_Aim of the task:_ According to the text about drawing and picturing things in the mind, what object were people asked to draw without using a picture in the exercise the writer once read about?

_Text:_
===

Interesting. I hadn't considered art might have no effect on some. Interesting that autism could play a role there.

My kid usually draws from a picture or something. I do that sometimes too. (Well I don't draw much anymore).

My wife can't draw. She has tried numerous times. I infer there's some capability of looking at a pic and abstracting it into lines or shades or whatever and then putting that on paper. Well, she doesn't have that.

She does not have aphantasia. So she can see a cat, say, in her mind's eye but can't translate that onto paper I guess?

I suppose the more detailed you can picture something the easier it would be to draw it if you have the ability to translate pic to paper.

I read once an exercise where you have people draw a bicycle without using a picture. The results are often laughably inaccurate. I guess because some folks think they know how the thing works but don't. Or haven't paid enough attention. But presumably if, like me, you have had bikes for years, worked on them, know how they work, and paid attention to all the details you can make a very accurate drawing.

===

_Dataset entries:_

Relaxed crystal structures

Hf14Al28C35Cl (R3), no spin, relaxed in r2SCAN:
{"group": "R3", "cell": {"a": 8.801, "c": 41.162}, "sites": [["Cl", "3a", 0, 0, -0.0014], ["C", "9b", 0.2847, 0.8587, -0.0011], ["C", "9b", 0.7152, 0.1417, -0.0011], ["C", "3a", 0, 0, 0.4653], ["Hf", "3a", 0, 0, 0.3626], ["Hf", "9b", 0.2888, 0.8575, 0.3636], ["Hf", "9b", 0.405, 0.2842, 0.3669], ["Hf", "3a", 0, 0, 0.6341], ["Hf", "9b", 0.5976, 0.7174, 0.6313], ["Hf", "9b", 0.7099, 0.1401, 0.6344], ["Al", "3a", 0, 0, 0.0874], ["Al", "9b", 0.2911, 0.8576, 0.0848], ["Al", "9b", 0.7199, 0.1512, 0.0879], ["Al", "3a", 0, 0, 0.9124], ["Al", "9b", 0.2838, 0.8485, 0.9113], ["Al", "9b", 0.7121, 0.1326, 0.912], ["Al", "3a", 0, 0, 0.1886], ["Al", "9b", 0.288, 0.8544, 0.1985], ["Al", "9b", 0.7251, 0.1537, 0.1916], ["Al", "3a", 0, 0, 0.8117], ["Al", "9b", 0.3015, 0.8703, 0.8119], ["Al", "9b", 0.7162, 0.1201, 0.8146], ["C", "3a", 0, 0, 0.1359], ["C", "9b", 0.1811, 0.4792, 0.1331], ["C", "9b", 0.7329, 0.1573, 0.136], ["C", "3a", 0, 0, 0.8647], ["C", "9b", 0.2941, 0.862, 0.8631], ["C", "9b", 0.7142, 0.1368, 0.8639], ["C", "3a", 0, 0, 0.265], ["C", "9b", 0.2865, 0.8581, 0.2626], ["C", "9b", 0.7171, 0.1457, 0.2655], ["C", "3a", 0, 0, 0.7333], ["C", "9b", 0.2884, 0.8589, 0.7334], ["C", "9b", 0.714, 0.1405, 0.7329]]}

Hf14Al28C35O (R3), no spin, relaxed in r2SCAN:
{"group": "R3", "cell": {"a": 8.754, "c": 41.017}, "sites": [["O", "3a", 0, 0, -0.001], ["C", "9b", 0.2836, 0.8583, -0.0009], ["C", "9b", 0.7161, 0.1424, -0.001], ["C", "3a", 0, 0, 0.4652], ["Hf", "3a", 0, 0, 0.363], ["Hf", "9b", 0.2868, 0.8563, 0.364], ["Hf", "9b", 0.4202, 0.2861, 0.3653], ["Hf", "3a", 0, 0, 0.634], ["Hf", "9b", 0.5799, 0.7148, 0.6334], ["Hf", "9b", 0.7125, 0.142, 0.6344], ["Al", "3a", 0, 0, 0.0879], ["Al", "9b", 0.2897, 0.8562, 0.0843], ["Al", "9b", 0.7186, 0.1473, 0.0877], ["Al", "3a", 0, 0, 0.9123], ["Al", "9b", 0.2842, 0.8515, 0.912], ["Al", "9b", 0.7142, 0.1347, 0.9128], ["Al", "3a", 0, 0, 0.1892], ["Al", "9b", 0.2878, 0.8542, 0.1991], ["Al", "9b", 0.7254, 0.1536, 0.1916], ["Al", "3a", 0, 0, 0.8113], ["Al", "9b", 0.3035, 0.8723, 0.8121], ["Al", "9b", 0.7161, 0.1202, 0.8147], ["C", "3a", 0, 0, 0.1362], ["C", "9b", 0.1803, 0.4786, 0.1329], ["C", "9b", 0.7335, 0.157, 0.1359], ["C", "3a", 0, 0, 0.8647], ["C", "9b", 0.2941, 0.8622, 0.8635], ["C", "9b", 0.7144, 0.1368, 0.8644], ["C", "3a", 0, 0, 0.2654], ["C", "9b", 0.2878, 0.8595, 0.2638], ["C", "9b", 0.7163, 0.1459, 0.2661], ["C", "3a", 0, 0, 0.7333], ["C", "9b", 0.2885, 0.8582, 0.7332], ["C", "9b", 0.712, 0.1382, 0.7321]]}

Hf2Al4C5 (R-3m), relaxed in PBEsol:
{"group": "R-3m", "cell": {"a": 3.311, "c": 40.669}, "sites": [["Hf", "6c", 0, 0, 0.3658], ["Al", "6c", 0, 0, 0.0881], ["Al", "6c", 0, 0, 0.1895], ["C", "3a", 0, 0, 0], ["C", "6c", 0, 0, 0.1359], ["C", "6c", 0, 0, 0.2674]]}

===

_Answer to this exercise:_ They were asked to draw a bicycle.